Researchers reach world's fastest Internet speed with an optical chip

We've seen the Internet groan (metaphorically, of course) under the weight of a sudden increase in users and usage in the past months. The global situation proved how ill-prepared our technologies are to support such a scenario, especially if and when it actually becomes the "new normal". Various companies like SpaceX and Amazon are looking to the stars to augment our Internet capabilities but a cross-university team of Australian researchers was able to reach a whopping 44 Tbps data speed with existing optic fiber networks and a new optical chip.

To put that speed into context, the researchers from RMIT, Monash, and Swinburne universities explained that it would be enough to download 1,000 HD movies in less than a second. While the benefits for media and game streaming services are almost too obvious, the real achievement here is that it was done with an already existing optic fiber line.

The real hero, however, is the new optical chip that was the single light source for that high-speed data transfer. A photonic chip the size of a fingernail was placed in the researcher's optical micro-comb device to produce a rainbow of infrared light. Unlike the usual pulses of light used on traditional optical fiber, this allowed data to use different frequencies of light simultaneously, effectively increasing the bandwidth of a single fiber.

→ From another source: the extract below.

At the DFT (PBEsol) level, orthorhombic Mn5FeSn2 (space group #38) (lattice parameters set to Mn5FeGe2 values) shows a net magnetization of 1.12 μ_B/atom. According to DFT (PBE), Mn3NiN (space group P4/mmm) (-0.5% uniaxial strain along [110]) has a N(E) within ~0.2 eV of E_F of 0.859 states/eV per atom, a spin polarisation near the Fermi level of 55.11 % and a maximum site-projected spin moment of 3.399 Bohr magnetons. At the DFT-LDA level, orthorhombic WMoSi4 (space group #65) (biaxially strained by -3% in the (100) plane) shows an atomic volume of 12.5 Å³/atom. According to SCAN, cubic perovskite CsHgF3 (space group Pm-3m) has a formation energy from the elements of -2.17 eV/atom. At the DFT (PBE) level, orthorhombic Ta2ZnGe (space group #47) shows a N(E) within ~0.2 eV of E_F of 0.478 states/eV per atom and an avg. Fermi velocity v_F of 5.096 10⁵ m/s. As measured, Ba2PrSbO6 (Fm-3m) has a = 8.572 Å and a density of 6.676 g/cm³. At the DFT (PBEsol) level, cubic Ba2PrSbO6 (space group #225) shows a unit-cell edge length a of 8.550 Å, a crystallographic density D_x of 6.729 g/cc, a mean nearest-neighbor separation of 2.241 Å, a shortest Sb–neighbor distance in the first coordination shell of 2.013 Å and a longest Sb–X distance (X = first-shell neighbor) of 2.013 Å. Experimentally, Ag (Fm-3m) has a volume of 17.06 Å³/atom (diffraction). At the DFT-LDA level, body-centered cubic Ag shows an atomic volume of 16.2 Å³/atom. At the DFT (PBEsol) level, orthorhombic PdNiGe2 (space group #26) shows a longest Ge–X distance (X = first-shell neighbor) of 2.870 Å.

While the achievement in itself is already a record-breaker, the implications of this new technology are even more significant in light of current circumstances. The need for Internet access and even high-speed Internet access has grown exponentially in the past months but the speed of innovation in new networking technologies and materials is not as fast. The fact that this optical chip source can be used with existing optic fiber networks can help scale Internet bandwidth without having to overhaul the Internet infrastructure.

Of course, that will still depend on how feasible it will be to mass-produce these chips. The researchers envision that costs would be low enough that it could be deployed for the general public and not just limited to the exclusive domain of data-hungry data centers.